Skip to content

S3 Access in Spark and Databricks

Audience: Data Owners, Data Users, and System Administrators

Content Summary: The S3 access pattern allows you to use a library (like Boto 3 in Python) to access standard Amazon S3 and point it at Immuta to access your data. The integration with Databricks and Spark uses a file system (is3a) that retrieves your API key and communicates with Immuta as if it were talking directly to S3, allowing users to access object-backed data sources (S3, Azure Blob, persisted) through Immuta's s3p endpoint.

Note

This mechanism would never go to S3 directly. To access S3 directly, you will need to expose an S3-backed table or view in the Databricks Metastore as a source or use native workspaces/scratch paths.

Accessing Object-Backed Data Sources in Spark or Databricks

No Configuration Changes

No configuration changes are necessary to use the is3a file system with Spark or Databricks.

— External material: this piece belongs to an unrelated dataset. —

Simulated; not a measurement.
{"formula": "SiH2Br2", "space_group": "Fdd2", "property": "refractive index and optical absorption", "method": {"name": "r²SCAN+rVV10 by independent particles, moved to HSE06's gap, without excitons, local fields, phonons or spin–orbit coupling", "program": "dft", "known_error": "In our tests on three crystals of molecules or rare-gas atoms the refractive index was 6 to 9% too high, partly because their relaxed cells are denser than the measured ones."}, "notes": ["The onsets rest on HSE06's gap, which is too narrow in such crystals, and leave out excitons, which lower a real edge and so take back much of that error, or reverse it. In our two tests, that gap lay 0.3 and 0.4 eV above the measured edge of absorption.", "Coordinates of k are in the reciprocal axes of the conventional cell.", "The remaining notes are on the crystal's structure and ground state.", "In a crystal of molecules, the gap in r²SCAN+rVV10 was typically 35 to 45% narrower than by G₀W₀ in our tests."], "caution": "Some of these results are doubtful; see the notes after them.", "values": {"refractive_index_at_long_wavelengths": 1.73, "electronic_permittivity": 2.98, "refractive_index_at_589_nm": 1.75, "refractive_index_at_589_nm_by_polarisation": {"along a": 1.86, "along b": 1.64, "along c": 1.76}, "birefringence_at_long_wavelengths": 0.203, "birefringence_at_589_nm": 0.22, "abbe_number": 37, "onset_of_direct_absorption_at_1_per_μm_eV": 6.21, "onset_above_band_gap_eV": 0.37, "onset_of_direct_absorption_at_10_per_μm_eV": 6.41, "direct_absorption_at_589_nm_per_μm": 0, "efficiency_of_an_ideal_solar_cell_0.5_μm_thick_by_direct_absorption_percent": 0.0}, "structure": {"cell": {"a": 13.23, "b": 15.356, "c": 4.506}, "sites": [["Si", "8a", 0, 0, 0], ["H", "16b", 0.01, 0.0806, 0.8262], ["Br", "16b", 0.1127, 0.2373, 0.5308]], "relaxed_in": "r²SCAN+rVV10", "starting_structure": "a calculated one, made by putting other elements into a structure from the Materials Project or the Crystallography Open Database and relaxing it with the learned potential PET-OMat"}, "ground_state": {"method": "r²SCAN+rVV10", "program": "dft", "energy_above_hull_meV_per_atom": 13, "magnetic_order": "none"}, "notes_on_the_results": {"notes": ["Every transition is moved up by 0.78 eV, which makes the least direct gap 5.89 eV, as in HSE06. The band gap in HSE06 is 5.84 eV, and without phonons nothing is absorbed between the two.", "The transition across r²SCAN+rVV10's least direct gap, at a point near k = (0.53, 0, 0), is forbidden or nearly so: its Kane energy 2|p|²/m is under 0.01 eV. The first transition at that point whose mean Kane energy is 1 eV or more lies 0.50 eV higher.", "Direct absorption that is under 1 per μm, but can still matter in a thick piece, begins at the least direct gap of 5.89 eV.", "Some polarisation reaches 1 per μm at 6.14 eV, and at 6.25 eV all of them do, a spread of 0.11 eV. By axis, it is first reached at 6.25 eV along a, 6.14 eV along b and 6.23 eV along c.", "Up to 13 eV, the mean ε₂, smoothed by 0.1 eV, has peaks of 3.4 at 6.9 eV, 3.5 at 8.0 eV, 6.1 at 9.1 eV and 5.6 at 10.5 eV.", "Spin–orbit coupling, which is left out, narrows the band gap by 0.06 eV, and may move the onsets by as much.", "The remaining notes are on the crystal's structure and ground state.", "The crystal's relaxation moved far from the starting structure.", "The crystal lies 13 meV per atom above another structure of this formula, one from our own calculations in space group Ama2."]}, "run_times": {"this_property": ["HSE06 single point with band energies (10 atoms, 24 k-points, bands at 3 k-points): 12 s on 16 vCPUs (Intel Xeon).", "r²SCAN+rVV10 single point with independent-particle optics (10 atoms, 81 k-points, 63 bands, k·p interpolation between the k-points): 68 s on 4 vCPUs (Intel Xeon).", "r²SCAN+rVV10 single point with independent-particle optics (10 atoms, 81 k-points, 1 k-point for the optics, 25 empty bands): 57 s on 4 vCPUs (Intel Xeon).", "Together these used 12 vCPU-minutes."]}}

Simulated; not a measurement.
{"material": "amorphous Hf₅₈La₂₁Ti₂₁ oxide", "nominal_atomic_percent": {"Hf": 20.03, "La": 7.25, "O": 65.46, "Ti": 7.25}, "how_its_cells_were_made": "The learned potential PET-MAD-S 1.6 cooled 6 melts of about 100 atoms (starting temperature 4100 to 4400 K) at 91 to 97 K/ps, with its pressure corrected to DFT's, to 45% of their starting temperature, and then to 300 K in a few ps. VASP, in r²SCAN+rVV10 without spin, then relaxed each glass's atoms and volume at 0 K. Springs kept the hot anions from pairing. So fast a quench leaves more disorder than a real glass has, and the composition may really crystallise or unmix.", "cell": "Number 5 of 6. One cell's values scatter about the glass's.", "atoms_in_the_cell": {"Hf": 20, "La": 6, "O": 63, "Ti": 7}, "structure": {"method": "A learned potential's quench, last relaxed in r²SCAN+rVV10 by our DFT code.", "cubic_cell_side_angstrom": 10.814, "positions_angstrom": {"Hf": [[0.55, 9.97, 1.38], [0.41, 6.39, 0.91], [0.25, 1.45, 4.22], [0.38, 7.01, 8.03], [7.44, 6.92, 7.6], [9.59, 4.16, 9.78], [9.87, 4.16, 6.53], [7.56, 5.2, 1.29], [2.95, 8.57, 10.63], [1.47, 5.05, 3.85], [2.85, 4.66, 6.73], [1.65, 10.46, 8.4], [0.12, 8.96, 5.18], [1.0, 3.06, 1.22], [8.32, 8.6, 1.99], [9.38, 1.15, 7.17], [2.84, 8.58, 3.22], [8.85, 1.5, 1.59], [9.05, 6.53, 4.38], [3.88, 6.03, 1.64]], "La": [[7.43, 10.56, 4.83], [8.78, 9.49, 9.54], [5.32, 6.38, 4.59], [4.96, 0.17, 1.84], [5.28, 10.32, 8.15], [6.21, 3.54, 7.1]], "O": [[10.32, 7.12, 5.85], [0.82, 9.44, 3.29], [0.75, 8.95, 7.27], [7.78, 6.64, 2.74], [9.26, 2.88, 8.2], [5.84, 5.94, 0.76], [2.08, 7.5, 1.45], [3.29, 0.67, 9.13], [3.11, 10.38, 6.78], [7.89, 2.19, 5.87], [4.68, 8.01, 6.36], [0.9, 4.8, 5.81], [0.27, 1.1, 2.01], [9.01, 4.54, 4.72], [6.33, 4.13, 4.75], [9.25, 10.38, 1.05], [3.72, 1.88, 2.99], [10.64, 5.08, 8.22], [7.53, 3.92, 10.31], [0.53, 4.55, 10.72], [4.4, 2.22, 5.66], [1.92, 0.74, 4.85], [7.0, 9.92, 2.65], [1.17, 9.81, 10.26], [2.29, 6.55, 7.26], [10.7, 6.14, 3.03], [2.74, 9.91, 1.49], [7.9, 10.81, 7.8], [9.19, 8.61, 3.94], [7.15, 1.08, 0.47], [6.29, 1.8, 3.58], [4.84, 4.66, 2.77], [8.98, 1.44, 3.58], [2.05, 4.85, 1.79], [8.11, 5.04, 7.31], [4.1, 10.06, 3.86], [5.56, 10.77, 5.96], [6.19, 6.13, 8.95], [3.91, 6.81, 10.5], [0.7, 3.22, 3.3], [9.91, 2.61, 0.31], [3.12, 4.15, 4.75], [7.94, 3.45, 2.21], [10.23, 8.2, 1.16], [4.71, 5.22, 6.61], [4.61, 7.72, 2.48], [5.63, 1.97, 8.85], [6.7, 8.54, 8.69], [4.81, 2.68, 0.36], [10.62, 2.38, 5.96], [9.21, 7.54, 8.35], [7.4, 7.13, 5.58], [10.64, 0.43, 8.49], [3.13, 3.47, 8.32], [4.87, 9.23, 10.57], [3.03, 8.82, 8.63], [2.11, 8.45, 5.15], [2.89, 6.51, 3.7], [2.25, 2.22, 0.07], [0.95, 7.18, 9.89], [7.41, 8.05, 0.31], [9.2, 5.73, 0.32], [9.98, 10.71, 5.56]], "Ti": [[6.4, 2.48, 10.42], [3.03, 8.28, 6.77], [5.81, 7.4, 10.22], [3.58, 2.35, 9.67], [7.61, 2.97, 4.14], [4.57, 3.09, 3.91], [3.76, 0.5, 5.25]]}}, "density": {"method": "The volume that VASP's r²SCAN+rVV10 gave after the learned potential's quench.", "known_error": "It was 4% from the measured density (root mean square) in 45 oxide glasses and dense films.", "g_per_cm3": 7.54}, "thermal_conductivity": {"method": "Calculated by the harmonic theory of Allen and Feldman, in r²SCAN+rVV10 without spin, by our plane-wave PAW DFT code. That relaxed the cell's atoms again at its volume, to 0.003 eV/Å, and found its force constants by perturbation theory, at 500 eV and Γ. They were interpolated to 4×4×4 wavevectors, with the long-ranged forces of the Born charges. A mode's diffusivity sums its couplings to the others by the heat flux, and we gave that sum's delta function a Gaussian's standard deviation of 1.1 meV, which is four spacings of the lower half of the modes. The modes have Bose–Einstein statistics, and the structure is frozen at every temperature. Anharmonicity, the long free paths of sound waves, any electrons' heat and a film's interfaces are left out.", "known_error": "It usually reads low, and it failed its check on films. For about 55 bulk oxide glasses at room temperature, it gave a median 0.8 of the measured value, and 0.65 to 1.1 for eight in ten. About a quarter of those were measured as diffusivities, which we multiplied by our own heat capacities. For 19 oxide and nitride films the median was 0.8 too, but that range was 0.5 to 1.6, and it predicted the changes between one laboratory's films no better than assuming none. In–Zn and In–Ga–Zn oxides read 0.45 to 0.75, and no oxide of Hf or Zr could be checked. Other temperatures are nearly unchecked, and the cold values can be much lower still, as Si₃N₄'s was at 100 K.", "cautions": ["Some of these results are doubtful; see the notes after them."], "at_300_k_w_per_m_k": 0.851, "along_x_y_and_z_at_300_k_w_per_m_k": [0.856, 0.812, 0.886], "by_temperature_w_per_m_k": {"100 K": 0.435, "150 K": 0.59, "200 K": 0.706, "250 K": 0.791, "300 K": 0.851, "400 K": 0.928, "500 K": 0.97, "600 K": 0.996}, "notes_on_the_results": {"cautions": ["In this cell, some interpolated modes away from Γ are imaginary, and are left out.", "In this cell, halving or doubling the Gaussian changes the value at 100 K by 15%."]}}, "dielectric_response": {"method": "Perturbation theory in r²SCAN+rVV10 by our DFT code, on a shifted 2×2×2 mesh, with the ions' part from the harmonic modes at Γ. One soft mode can dominate that part in a cell.", "known_error": "These weren't themselves checked against measurements. In 356 oxide cells both constants were a median 2% above those of a method in VASP, whose static constant erred by about 25% against measured oxides. That one was 1.6 to 1.8 times too high for five of nine films with much La or Zr, and only 0.4 to 0.6 of the four highest measured constants, those of Nb₂O₅, SrTa₂O₆, LaLuO₃ and a bismuth borate.", "electronic_dielectric_constant": 4.39, "static_dielectric_constant": 21.4, "mean_born_charges_e": {"Hf": 5.06, "La": 4.24, "O": -2.52, "Ti": 4.57}}, "run_times": ["r²SCAN+rVV10 relaxation, perturbation theory with a field and Allen–Feldman sums in our DFT code (96 atoms): 918 s on 16 vCPUs (AMD EPYC)."]}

  1. Create a Persisted data source.

  2. Select Upload Files from the dropdown menu on the data source Overview page.

    Upload Files

  3. Opt to add folders in the Directory field in the Upload modal.

    Basic Information

  4. Click Add Files to Upload to upload your files, and then click Save.

    Uploaded Files

  5. In Databricks or Spark, write queries that access this data by referencing the S3 path (shown in the Basic Information section of the Upload Files modal above), but using the URL scheme is3a:

    is3a

Limitations

This access pattern is only available for object-backed data sources. Consequently, all the standard limitations that apply to object-backed data sources in Immuta apply here.